### GIVEN TEXT:
Asset Management Group. On December 12, 2001, the Westwood Group was formed by SWS to be a holding company for two of the businesses that substantially comprised the asset management segment of SWS. Prior to December 14, 2001, the Westwood Group had no assets or operations. On December 14, 2001, SWS contributed all of the issued and outstanding common stock of two wholly owned subsidiaries, Westwood Management and Westwood Trust to the Westwood Group and announced its intention to spin-off the Westwood Group to SWS’ stockholders. For financial statement purposes, the Westwood Group accounted for the contribution of Westwood Management and Westwood Trust to the Westwood Group as a reorganization of entities under common control at historical cost.

 

Also on December 14, 2001, SWS sold 1,065 shares of the Westwood Group’s common stock, constituting 19.8% of the Westwood Group’s outstanding common stock, to five of the Westwood Group’s executive officers for a cash consideration of $4,093,000, a price premised upon an understanding reached in October 2001 that SWS would sell the shares of Westwood Group common stock based on their value at September 30, 2001, after applying appropriate valuation discounts. The shares sold to management were not distributed in the spin-off. SWS recorded the difference between the book value of the minority interest we sold and the purchase price as an increase of $518,000 to additional paid-in capital.

### PROBLEM DETAILS:
List every different date in the text on the Westwood Group that is given with a month, day and year, naming each date once in order of first appearance.

### ENTRIES SUPPLIED:
Relaxed structures: Cu6Zn

Films of Cu6Zn with (100) faces were cut to different thicknesses. Each has the bulk's composition, and bare surfaces. Indices refer to the conventional cell of the ordered crystal (C2/m). On the cubic axes of the simpler crystal in which Cu and Zn aren't told apart, (100) is of the type {211}. The in-plane lattice was held at the bulk's, and all atoms relaxed.

The (100) surface of Cu6Zn (C2/m), 5.1 Å film, relaxed in PBEsol (GPAW):
7
Lattice="2.5507 0 0 0 6.2421 0 0 0 17.4372" pbc="T T F"
Cu 1.275 1.017 6.624
Cu 0 5.215 7.272
Cu 1.275 3.175 7.933
Zn 0 1.059 8.719
Cu 1.275 5.186 9.505
Cu 0 3.146 10.165
Cu 1.275 1.102 10.813

The (100) surface of Cu6Zn (C2/m), 10.3 Å film, relaxed in PBEsol (GPAW):
14
Lattice="2.5507 0 0 0 6.2421 0 0 0 22.572" pbc="T T F"
Cu 1.275 1.017 6.645
Cu 0 5.219 7.264
Cu 1.275 3.181 7.925
Zn 0 1.112 8.752
Cu 1.275 5.215 9.449
Cu 0 3.17 10.192
Cu 1.275 1.067 10.935
Cu 0 5.232 11.637
Cu 1.275 3.13 12.38
Cu 0 1.084 13.123
Zn 1.275 5.188 13.82
Cu 0 3.119 14.647
Cu 1.275 1.081 15.308
Cu 0 5.283 15.928

The (100) surface of Cu6Zn (C2/m), 15.4 Å film, relaxed in PBEsol (GPAW):
21
Lattice="2.5507 0 0 0 6.2421 0 0 0 27.7068" pbc="T T F"
Cu 1.275 1.068 6.616
Cu 0 5.269 7.236
Cu 1.275 3.227 7.906
Zn 0 1.147 8.73
Cu 1.275 5.249 9.431
Cu 0 3.199 10.175
Cu 1.275 1.095 10.92
Cu 0 5.257 11.626
Cu 1.275 3.163 12.369
Cu 0 1.099 13.119
Zn 1.275 5.24 13.853
Cu 0 3.139 14.588
Cu 1.275 1.075 15.338
Cu 0 5.223 16.081
Cu 1.275 3.143 16.787
Cu 0 1.039 17.532
Cu 1.275 5.232 18.276
Zn 0 3.091 18.976
Cu 1.275 1.011 19.801
Cu 0 5.211 20.471
Cu 1.275 3.17 21.091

### OUTPUT BELOW:
December 12, 2001; December 14, 2001; September 30, 2001.